Student employment in the McGill Library benefits the entire McGill community. At almost 100 strong this academic year, McGill Library student workers gain valuable work experience while engaging in academic pursuits.  Student navigators, curatorial interns, special project assistants and student researchers bring an immeasurable amount to the life and culture of the Library. Over the next few weeks, Library Matters will share testimonials from library student workers, many of whom come to us through programs like McGill’s Work Study Program and are supported by students societies and associations like the SSMU Library Improvement Fund (LIF), the Arts Undergraduate Society, the McGill Music Undergraduate Student Association (MUSA) and Post Graduate Students’ Society (PGSS). Thank you to all our student workers – your hard work and dedication means the world to the Library and McGill!

Nikolas Lamarre (BA’19, English Literature and History) was the Bicentennial Project Research Assistant from May 2019 – July 2019 and McGill University Archives (MUA) Assistant from May 2018 – May 2019. His position as archives assistant was supported by the SSMU LIF. Nikolas is now working on a Master of Science degree in Book History and Material Culture at the University of Edinburgh.

Nikolas Lamarre with items from McGill's archival materials.

Nikolas Lamarre with items found in McGill University Archives. Photo: Merika Ramundo

Q: What made you want to apply to work for McGill University Archives?

Nikolas Lamarre (NL): In my final year, I wanted to gain work experience in a field that reflected my current and future studies in book history and material culture. Also, I wanted to explore different areas of McGill as I was not familiar with the collections ROAAr held and the services they provided. Needless to say, I was pleasantly surprised and learned a lot from my experience there.

Q: What kind of work have you been doing at MUA?

NL: I was mostly appointed to the reference desk which answers all types of McGill related questions from researchers across the world. What’s great about this position is that I got to explore every facet of archival work on every inquiry from a ‘customer’ service standpoint (we call them patrons), retrievals in the basement stacks to full historical researches. It really challenges you on every level, but it really does keep the work thrilling.

Q: What do you like about working at the MUA?

NL: Everything! That might be a vague and cheesy answer but it’s true. I have a motto in life that every day at work should bring new and interesting discoveries, enough to keep one’s mind captivated. And the Archives sure did not disappoint! New challenges and interesting finds at every turn as well as a great work environment with amazing colleagues. I have learned so much from their experience.

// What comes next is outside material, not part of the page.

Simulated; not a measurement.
{"formula": "Bi4Ge3O12", "space_group": "I-43d", "property": "relaxed structure and ground state", "method": {"name": "revPBE", "program": "dft", "in_general": "The crystal is relaxed with density functional theory in a plane-wave PAW code, using revPBE, a GGA functional, with spin. DFT starts from a learned potential's guess (PET-MAD or PET-OMat) where that lies near the starting structure, and from the starting structure too where the guess goes far. A few collinear magnetic orders are tried wherever a moment survives, and the relaxation keeps the starting symmetry unless such an order lowers it. All this is at 0 K, for perfectly ordered crystals, without zero-point energy, spin–orbit coupling, a Hubbard U or long-range dispersion forces.", "caveats": ["Spin–orbit coupling, which is left out, may narrow this gap. In our tests on 266 insulators with bismuth, pooled over methods from PBE and r²SCAN to hybrids and G₀W₀, it took 0.45 eV off the gap in the median, and up to 1.7."]}, "values": {"volume_Å3_per_atom": 16.82, "density_g_per_cm3": 6.47, "formation_energy_eV_per_atom": -1.337, "band_gap_eV": 3.5, "least_direct_gap_eV": 3.55, "magnetic_order": "none"}, "structure": {"cell": {"a": 10.853}, "sites": [["Bi", "16c", 0.092, 0.092, 0.092], ["Ge", "12a", 0.375, 0, 0.25], ["O", "48e", 0.0401, 0.1228, 0.6808]], "relaxed_in": "revPBE", "starting_structure": "a measured one from the Crystallography Open Database", "before_relaxation": {"space_group": "I-43d", "cell": {"a": 10.524}, "sites": [["Bi", "16c", 0.0875, 0.0875, 0.0875], ["Ge", "12a", 0.375, 0, 0.25], ["O", "48e", 0.0377, 0.1233, 0.6805]]}}, "measured": ["Measured at an unlisted temperature: a = 10.524 Å (Kristallografiya 35, 361, 1990; COD 1536787). The relaxed volume is 9.7% larger. In the measured cell, the relaxed fractional coordinates put every atom within 0.09 Å of its measured place."], "notes_on_the_results": {"notes": ["Relaxed Bi₄Ge₃O₁₂: space group I-43d, 38 atoms in the primitive cell, 16.82 Å³ per atom, 6.47 g/cm³", "Neighbours: Bi has 6 O (3 at 2.20 and 3 at 2.71 Å) [BiO₃ trigonal pyramid]. Ge has 4 O at 1.79 Å [GeO₄ tetrahedron, angles 105 to 118°]. O has 1 Ge at 1.79 Å and 2 Bi at 2.20 and 2.71 Å. The shortest Bi–Ge distance is 3.66 Å and Bi–Bi 3.97 Å.", "Formation energy: −1.337 eV per atom, from rhombohedral Bi (space group R-3m), Ge (space group Fd-3m) and O₂ molecules.", "Magnetism: no moments survive from a start with parallel spins.", "Band gap (revPBE): 3.50 eV, indirect, from H to a point near k = (0.53, 0, 0). At their nearest, the two edges' k-points lie 0.27 Å⁻¹ apart. The least direct gap is 3.55 eV, at a point near k = (0.76, 0, 0). Spin–orbit coupling, which is left out, may narrow this gap. In our tests on 266 insulators with bismuth, pooled over methods from PBE and r²SCAN to hybrids and G₀W₀, it took 0.45 eV off the gap in the median, and up to 1.7. Here k is in the reciprocal axes of the conventional cell."]}, "run_times": {"this_calculation": ["The learned potential PET-MAD, first guess at the structure, which DFT may not use (38 atoms): 11 s on 4 vCPUs (AMD EPYC).", "revPBE single point, 2 runs (38 atoms): 25 s (4×4×4 k-mesh) and 71 s (3×3×3 k-mesh, spin-polarised) on 4 vCPUs (Intel Xeon).", "revPBE relaxation (38 atoms, 3×3×3 k-mesh, 9 steps): 3.8 min on 4 vCPUs (Intel Xeon).", "revPBE single point with band energies, 2 runs (38 atoms, 3×3×3 k-mesh, bands at 23 k-points): 24 to 37 s each on 16 vCPUs (AMD EPYC).", "revPBE single point with band energies (38 atoms, 3×3×3 k-mesh, bands at 7 k-points): 56 s on 4 vCPUs (Intel Xeon).", "Together these used 42 vCPU-minutes."]}}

Their passion reflects in everything they do which is stimulating and very much needed in a field that is relatively unknown especially amongst students.

Q: What surprised you the most about working at the Archives?

NL: The fact that many people don’t know we are here to help! I have been trying hard to inform my fellow students about the amount of information at their disposal. We have amazing fonds that are well known. McGill’s own students are not fully aware of the gems they have right at their fingertips – hopefully stories like this one will help get the word out!

Q: Any “Aha!” moments or takeaways from the experience?

NL: I think the biggest “Aha!” moments came when I finally found the right answer to a researcher’s inquiry. Oftentimes, I would work on a ‘case’ for a couple of hours before finding the exact information needed. It’s a mix of following your gut feeling and falling into a deep dive into the archives’ numerous databases. It’s a lot of trips up and down McLennan and into the basement stacks just to maybe find the one file you have been desperately looking for. But when all the stars seemingly align, the answer just unfolds right in front of your eyes and everything makes sense. Plus, the researchers are always ecstatic at the idea of having their questions answered as thoroughly as possible. They also are very grateful for the little extra work you put into their inquiry. Working in archives is a truly rewarding job!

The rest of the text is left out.